### [Source document]
1

Suppose you have numbers 1, 2, 3, 4. You can pick each of these numbers with probability 1/4. After n iid selections, what is the probability that you have seen all 4 numbers? Express this as a function of n.

For example, if n=5, and you draw the numbers 1,1,3,2,1 then this is unsuccessful, as 4 was never picked. If you draw 3,4,2,3,4, this is also unsuccessful as 1 was never picked. However, 3,2,2,1,4 is successful.

I am aware you can use a discrete Markov chain and find the n-step transition probability matrix on Wolfram, but is there a way to find this without a calculator and with reasoning alone?

Evan Li
  • 23

2 Answers2

0

Let $S(i)$ be the set of outcomes where $i$ does not appear in $n$ picks.

### [Problem statement]
Check the three statements below against the thread on picking numbers, answering yes or no for each and quoting exactly the words that decide it.
1. Each of the four numbers can be picked with probability 1/4.
2. Drawing 3,4,2,3,4 counts as successful.
3. $S(i)$ stands for the outcomes in which $i$ is picked every time.

### [Data for review]

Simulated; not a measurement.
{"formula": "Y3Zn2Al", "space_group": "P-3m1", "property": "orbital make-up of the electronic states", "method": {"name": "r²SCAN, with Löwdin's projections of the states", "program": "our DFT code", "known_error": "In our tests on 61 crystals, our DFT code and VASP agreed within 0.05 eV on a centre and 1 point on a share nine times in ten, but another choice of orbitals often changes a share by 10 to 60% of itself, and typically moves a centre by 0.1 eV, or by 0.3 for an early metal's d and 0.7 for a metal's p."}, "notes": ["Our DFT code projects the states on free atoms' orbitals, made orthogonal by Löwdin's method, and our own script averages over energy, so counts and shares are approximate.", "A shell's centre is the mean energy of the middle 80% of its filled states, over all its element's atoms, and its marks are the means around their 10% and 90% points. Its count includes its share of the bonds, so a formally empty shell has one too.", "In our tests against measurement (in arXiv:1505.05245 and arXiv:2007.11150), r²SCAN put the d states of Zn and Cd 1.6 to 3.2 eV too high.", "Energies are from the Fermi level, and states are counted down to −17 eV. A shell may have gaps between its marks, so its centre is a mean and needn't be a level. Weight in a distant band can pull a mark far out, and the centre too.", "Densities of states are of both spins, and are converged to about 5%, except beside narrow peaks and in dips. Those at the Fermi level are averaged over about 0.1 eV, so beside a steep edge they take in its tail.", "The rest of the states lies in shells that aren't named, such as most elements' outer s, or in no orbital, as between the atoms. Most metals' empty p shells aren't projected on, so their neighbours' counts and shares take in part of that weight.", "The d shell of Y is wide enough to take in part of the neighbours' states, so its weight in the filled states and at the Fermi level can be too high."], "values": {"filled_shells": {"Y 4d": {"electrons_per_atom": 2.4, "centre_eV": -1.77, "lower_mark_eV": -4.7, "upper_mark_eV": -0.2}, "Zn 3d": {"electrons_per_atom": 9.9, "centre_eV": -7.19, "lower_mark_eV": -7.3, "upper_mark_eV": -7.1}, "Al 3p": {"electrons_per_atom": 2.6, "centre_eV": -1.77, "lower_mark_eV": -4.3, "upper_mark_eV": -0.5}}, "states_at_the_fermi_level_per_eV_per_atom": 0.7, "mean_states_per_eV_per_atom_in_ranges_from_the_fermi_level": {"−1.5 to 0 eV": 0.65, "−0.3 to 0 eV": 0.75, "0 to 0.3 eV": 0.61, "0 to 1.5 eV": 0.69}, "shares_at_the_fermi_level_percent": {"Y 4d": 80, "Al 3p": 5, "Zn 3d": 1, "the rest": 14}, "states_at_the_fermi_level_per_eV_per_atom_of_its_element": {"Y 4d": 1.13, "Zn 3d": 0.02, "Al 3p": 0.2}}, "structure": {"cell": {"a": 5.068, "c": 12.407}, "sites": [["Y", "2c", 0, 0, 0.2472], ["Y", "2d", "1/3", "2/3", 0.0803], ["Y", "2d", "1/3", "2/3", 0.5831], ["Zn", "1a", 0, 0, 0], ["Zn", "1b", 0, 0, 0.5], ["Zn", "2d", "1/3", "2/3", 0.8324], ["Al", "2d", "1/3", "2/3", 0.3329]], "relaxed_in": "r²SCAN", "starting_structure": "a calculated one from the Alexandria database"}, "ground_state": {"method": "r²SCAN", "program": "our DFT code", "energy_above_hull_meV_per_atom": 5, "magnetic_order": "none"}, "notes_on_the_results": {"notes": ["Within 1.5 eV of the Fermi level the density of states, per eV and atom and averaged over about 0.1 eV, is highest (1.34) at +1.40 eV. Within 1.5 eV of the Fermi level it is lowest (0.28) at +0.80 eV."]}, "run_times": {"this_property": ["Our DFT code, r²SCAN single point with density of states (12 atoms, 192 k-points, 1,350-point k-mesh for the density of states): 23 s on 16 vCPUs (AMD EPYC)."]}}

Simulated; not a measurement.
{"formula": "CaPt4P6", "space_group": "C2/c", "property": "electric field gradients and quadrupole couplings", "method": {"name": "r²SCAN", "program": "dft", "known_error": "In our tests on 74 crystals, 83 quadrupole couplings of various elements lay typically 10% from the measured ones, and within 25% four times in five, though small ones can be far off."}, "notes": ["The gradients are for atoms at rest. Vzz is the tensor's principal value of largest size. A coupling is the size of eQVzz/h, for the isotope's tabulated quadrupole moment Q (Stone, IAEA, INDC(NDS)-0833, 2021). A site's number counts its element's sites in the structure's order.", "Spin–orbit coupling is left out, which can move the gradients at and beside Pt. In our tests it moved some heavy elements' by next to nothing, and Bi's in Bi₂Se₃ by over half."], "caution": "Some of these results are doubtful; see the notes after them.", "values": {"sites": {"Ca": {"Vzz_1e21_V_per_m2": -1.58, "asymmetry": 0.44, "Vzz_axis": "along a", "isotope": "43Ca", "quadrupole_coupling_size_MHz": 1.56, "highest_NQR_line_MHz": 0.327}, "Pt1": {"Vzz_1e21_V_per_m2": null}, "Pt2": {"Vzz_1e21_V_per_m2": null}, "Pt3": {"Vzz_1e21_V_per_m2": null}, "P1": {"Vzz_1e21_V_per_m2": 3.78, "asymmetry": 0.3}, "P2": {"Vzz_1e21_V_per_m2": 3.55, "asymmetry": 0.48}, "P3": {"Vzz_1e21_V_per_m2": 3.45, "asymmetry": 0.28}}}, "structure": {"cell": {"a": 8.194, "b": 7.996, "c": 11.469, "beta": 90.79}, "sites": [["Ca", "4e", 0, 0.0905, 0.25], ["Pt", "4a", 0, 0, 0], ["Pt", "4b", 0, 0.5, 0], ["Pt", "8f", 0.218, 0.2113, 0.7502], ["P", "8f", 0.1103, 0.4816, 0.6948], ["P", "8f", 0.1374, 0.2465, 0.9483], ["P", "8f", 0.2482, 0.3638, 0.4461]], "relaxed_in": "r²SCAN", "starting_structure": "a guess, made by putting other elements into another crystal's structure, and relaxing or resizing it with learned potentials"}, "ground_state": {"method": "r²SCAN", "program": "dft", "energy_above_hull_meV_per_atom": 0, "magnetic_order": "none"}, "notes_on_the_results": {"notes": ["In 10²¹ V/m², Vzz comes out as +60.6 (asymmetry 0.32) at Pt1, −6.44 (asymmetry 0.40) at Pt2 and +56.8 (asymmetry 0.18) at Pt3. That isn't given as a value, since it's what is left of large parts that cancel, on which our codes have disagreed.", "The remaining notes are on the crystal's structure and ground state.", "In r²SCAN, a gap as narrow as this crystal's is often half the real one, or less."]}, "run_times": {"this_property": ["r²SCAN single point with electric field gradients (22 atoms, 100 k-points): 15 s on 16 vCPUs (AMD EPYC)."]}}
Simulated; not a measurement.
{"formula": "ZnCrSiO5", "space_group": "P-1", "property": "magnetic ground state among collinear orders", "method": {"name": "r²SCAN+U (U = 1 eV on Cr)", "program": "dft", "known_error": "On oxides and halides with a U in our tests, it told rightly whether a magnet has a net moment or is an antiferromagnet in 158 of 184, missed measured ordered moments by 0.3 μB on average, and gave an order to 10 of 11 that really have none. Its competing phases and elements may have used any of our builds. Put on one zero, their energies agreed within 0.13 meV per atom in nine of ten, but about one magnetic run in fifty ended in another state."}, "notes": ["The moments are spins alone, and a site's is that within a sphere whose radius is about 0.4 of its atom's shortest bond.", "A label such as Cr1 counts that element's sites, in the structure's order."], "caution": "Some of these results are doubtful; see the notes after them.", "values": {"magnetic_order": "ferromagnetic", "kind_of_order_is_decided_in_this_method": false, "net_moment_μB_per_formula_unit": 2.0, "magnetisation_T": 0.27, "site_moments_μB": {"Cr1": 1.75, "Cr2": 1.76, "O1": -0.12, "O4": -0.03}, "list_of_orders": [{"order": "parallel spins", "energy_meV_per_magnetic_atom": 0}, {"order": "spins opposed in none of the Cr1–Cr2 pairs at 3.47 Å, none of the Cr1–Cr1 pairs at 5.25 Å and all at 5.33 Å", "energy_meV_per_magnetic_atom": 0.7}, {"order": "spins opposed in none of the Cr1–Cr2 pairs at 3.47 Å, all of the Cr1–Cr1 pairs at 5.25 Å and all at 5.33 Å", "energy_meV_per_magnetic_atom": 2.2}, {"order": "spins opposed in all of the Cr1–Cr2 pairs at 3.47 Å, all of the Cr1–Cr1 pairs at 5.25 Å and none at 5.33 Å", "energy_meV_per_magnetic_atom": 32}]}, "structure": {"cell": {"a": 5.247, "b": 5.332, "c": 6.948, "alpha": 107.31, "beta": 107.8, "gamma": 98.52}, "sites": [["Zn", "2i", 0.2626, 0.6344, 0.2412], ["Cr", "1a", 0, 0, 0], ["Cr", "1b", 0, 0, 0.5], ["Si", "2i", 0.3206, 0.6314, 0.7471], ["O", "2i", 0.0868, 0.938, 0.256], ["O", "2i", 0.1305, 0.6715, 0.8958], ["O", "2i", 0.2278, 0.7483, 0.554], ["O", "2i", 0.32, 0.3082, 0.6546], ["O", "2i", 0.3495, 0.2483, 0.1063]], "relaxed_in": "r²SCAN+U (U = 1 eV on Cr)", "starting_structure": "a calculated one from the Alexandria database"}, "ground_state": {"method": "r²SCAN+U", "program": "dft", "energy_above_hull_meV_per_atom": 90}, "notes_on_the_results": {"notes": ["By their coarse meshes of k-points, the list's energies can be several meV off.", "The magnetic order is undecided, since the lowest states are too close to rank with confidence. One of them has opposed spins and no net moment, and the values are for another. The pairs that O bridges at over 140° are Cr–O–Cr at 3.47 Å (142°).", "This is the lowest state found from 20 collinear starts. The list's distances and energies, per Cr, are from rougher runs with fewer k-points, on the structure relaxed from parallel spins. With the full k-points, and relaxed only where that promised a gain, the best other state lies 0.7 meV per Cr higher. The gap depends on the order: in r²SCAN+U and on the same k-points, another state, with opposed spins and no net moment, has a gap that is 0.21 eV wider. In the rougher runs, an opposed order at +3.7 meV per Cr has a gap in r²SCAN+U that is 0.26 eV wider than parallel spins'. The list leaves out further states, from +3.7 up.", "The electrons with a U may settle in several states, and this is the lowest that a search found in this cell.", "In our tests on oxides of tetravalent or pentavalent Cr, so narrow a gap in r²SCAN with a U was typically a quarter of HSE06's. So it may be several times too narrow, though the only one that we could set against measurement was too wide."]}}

### [Response]
1. Yes: "You can pick each of these numbers with probability 1/4."
2. No: "If you draw 3,4,2,3,4, this is also unsuccessful as 1 was never picked."
3. No: "the set of outcomes where $i$ does not appear in $n$ picks"